Statistical and Visual Analysis of the Cross Talk Correction and the ECW Compression Effects on Feature Extraction of Aster Data
With increasing numbers of ASTER applications and explorations, ASTER imagery processing faces versatile challenges. Multispectral images obtained in shortwave infrared (SWIR) regions are very important for numbers of remote sensing applications, including geology, chemistry, and earth vegetation surface assessment (Rowan & Mars, 2002). Systematic sensor errors such as crosstalk (scattering) among sensors is a critical problem of image quality. Crosstalk correction is used to rectify and enhance the radiometric quality of ASTER imagery. This thesis shows significant results of crosstalk correction in the SWIR data (Bands 5, 6, and 7). The purpose of this research is to comprehend the qualitative and quantitative natures of changed pixel values in order to achieve effective analysis for feature extraction and pattern recognition. The correction techniques lead to unique changes in individual brightness values, in relationships among brightness values, and in the entire brightness range. The crosstalk correction changes each brightness value pixel very differently.

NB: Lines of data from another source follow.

ML estimates for materials that may not exist (not first-principles results).

compound, symmetry, system, functional, remark, result
In, I4/mmm, dilute As solute, ML-r2SCAN meta-GGA, -, E_sol relative to the pure solute element 0.44 eV
"a-SiO2/(Ac,Ca)Ox/a-HfO2 (Ac:Ca = 75:25 in the interlayer)", -, -, ML-r2SCAN meta-GGA, a learned potential made the glass; this method failed a lab check; the HfO2 is largely crystalline, ΔVt -0.688 V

Fm-3m Ni(100) on P-4m2 Ga2AsP(100) [zincblende (110)]
functional: ML-r²SCAN+rVV10 with HSE06 band edges
remark: this method failed a lab check
p-type barrier height: 0.8 eV

HfIr3(100)/CaCl2(110) interface, coincidence cell 4
functional: ML-r²SCAN+rVV10 with HSE06 band edges
remark: this method failed a lab check
p-type barrier height: 4.2 eV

Estimates, from a fitted model

For each compound: ML-estimated band gap [eV]; ML-estimated modulus of compression [gigapascals]; ML-estimated enthalpy of formation [eV/atom]
GeB3, 1.98 141 -0.03
NaLa3H4S7, 2.99 40.3 -1.47
orthorhombic Na2ZrF2Se2O6 [No. 64], 4.70 40.3 -2.18
K2CrTiSb3O12, 2.48 89 -2.09
OsSb1.84As0.16, 0.31 134 -0.10
CsK3FeCl6, 3.18 19.3 -1.96
In0.1Al0.9P, 2.46 86 -0.73
K3Ga3Ge7Se19.97S0.03, 2.33 24.2 -0.65
Ba1.86Sr0.14SnO4, 3.98 120 -2.73
Gd3.6Pr0.4TiS4O4, 1.20 100 -2.99
Zn0.42Cu0.58Fe2O4 [Fd-3m], 1.57 173 -1.57
Cs0.9Rb0.1InS2, 3.37 23.3 -1.17
Sr0.08Ba0.92O, 4.19 75 -2.87
ZnSiAsP, 1.94 86 -0.34
BaTe0.9C0.1F0.06, 2.12 31.5 -1.81
SH6C2O9, 7.23 16.4 -1.18
ferric selenide (Fe2Se3), 0.76 34.4 -0.35
Ni0.01PbSe0.99, 0.23 52 -0.49
Cs1.9Rb0.1NaYCl6, 6.96 20.1 -2.50
TbRbSe4, 1.69 35.7 -1.33
cubic AgIn2Te2.1O0.9Br [No. 225], 1.25 25.9 -0.73
Ti5La2BaO14, 3.33 135 -3.49
AgPSe2, 1.89 38.3 -0.14
Ba4Sb0.92Ta0.08AsO, 0.90 38.5 -1.67
Sr1.8La0.2FeSbO6, 2.31 161 -2.51
SrZnSe2, 2.63 48.4 -1.53
Nd15LaO24, 4.92 136 -3.73
Be2Pr2SiO7, 6.20 152 -3.48
chromium selenide bromide (CrSeBr), 1.33 19.3 -0.86
KAsP2O6, 4.49 25.1 -2.16
PdNa2O2, 1.69 72 -1.30
Ag0.92BiCu0.08S2 [Fm-3m], 0.92 53 -0.26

Estimates, from a fitted model

# ML-estimated bandgap [eV]; ML-estimated enthalpy of formation [eV/atom]; ML-estimated mean atomic volume [Å³/atom]
Cr4RbSe8Sm: 0.70 -1.06 22.5
GeNa2Se4Sr: 2.7 -1.25 26.2
K2Mn0.05Sn2Hg2.95S8 (Aea2): 2.3 -0.64 27.1
NaO3Y: 4.4 -2.56 13.47
Cs2Cu3Si5O14: 3.2 -2.47 14.91
KInO2: 3.8 -1.87 14.34
CsInMo2O8: 4.1 -2.06 19.39
Mo0.69Si0.31S2: 1.9 -0.87 19.27
Al0.9In0.1N: 5.0 -1.47 10.90
Ca0.04Mg0.96O: 7.6 -3.12 9.51
AuBr2: 1.5 -0.17 29.2
In5SiSb3Se: 0.52 -0.19 30.7
orthorhombic CoS3W (#62): 0.8 -0.68 16.53
C2O2S2Zn: 3.4 -0.79 16.51
Cs2LiLuBr6: 6.1 -2.15 33.4
Cu0.98Rh0.02HgIr4O4N4: 0.9 -0.24 11.82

# Neural-network predictions for possibly hypothetical materials

Compound & Symmetry & System & Functional & Remark & Result \\
\hline
cubic TaC (100) on a monoclinic V$_2$O$_5$ (001) substrate & - & - & ML-r2SCAN+rVV10 with HSE06 band edges & this method failed a lab check & Schottky barrier Φ$_p$ 2.45 eV \\
Ti$_7$N$_9$ & #166 & - & ML-DFT (r2SCAN) & - & longitudinal speed of sound 9.50 km/s \\
CaBaS$_2$ & #166 & temp. 300 K & ML-r2SCAN+rVV10 & - & frequency at 50% cumulative lattice thermal conductivity 53.6 1/cm \\
HCl (hydrogen chloride) & #15 & - & ML-r2SCAN with spin–orbit coupling & - & SOC-corrected r2SCAN band gap 6.69 eV \\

crystal & space group & theory & elastic constant (C11) [GPa] \\
\hline
Sc$_7$Cl$_{10}$ & C2/m & ML-DFT-r2SCAN & 51 \\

It affects each ratio image in a very different way. It is important to visualize pixel by pixel differences and quantify the amount of change. The research shows that the further the distance from Band 4 is, the more scattered the area of crosstalk influence is, and the weaker the crosstalk influences. For large a dataset, it can be critical for display, storage, processing, and internet transmission. ASTER data is a very large dataset, 84.24 MB, as determined by 5736 × 5133 pixels. The choices of compression algorithm, compression ratio, compression option, can result in lost or changed information. This research goal is to visualize pixels by pixel differences and quantify the amount of changed values. It found that ECW
completely changes the VNIR data set. Bands 1, 2, and 3 are dynamically changed by the ECW compression. None of the brightness value pixels remains the same. ECW significantly reduces the image contrast. It causes brightness values to be diffused or scattered about the mean of VNIR imagery data. It totally alters the correlation among bands which causes errors in the feature extraction results. The fact that ECW compression converts all null pixels to non-null pixels changes VNIR data into a completely different data set.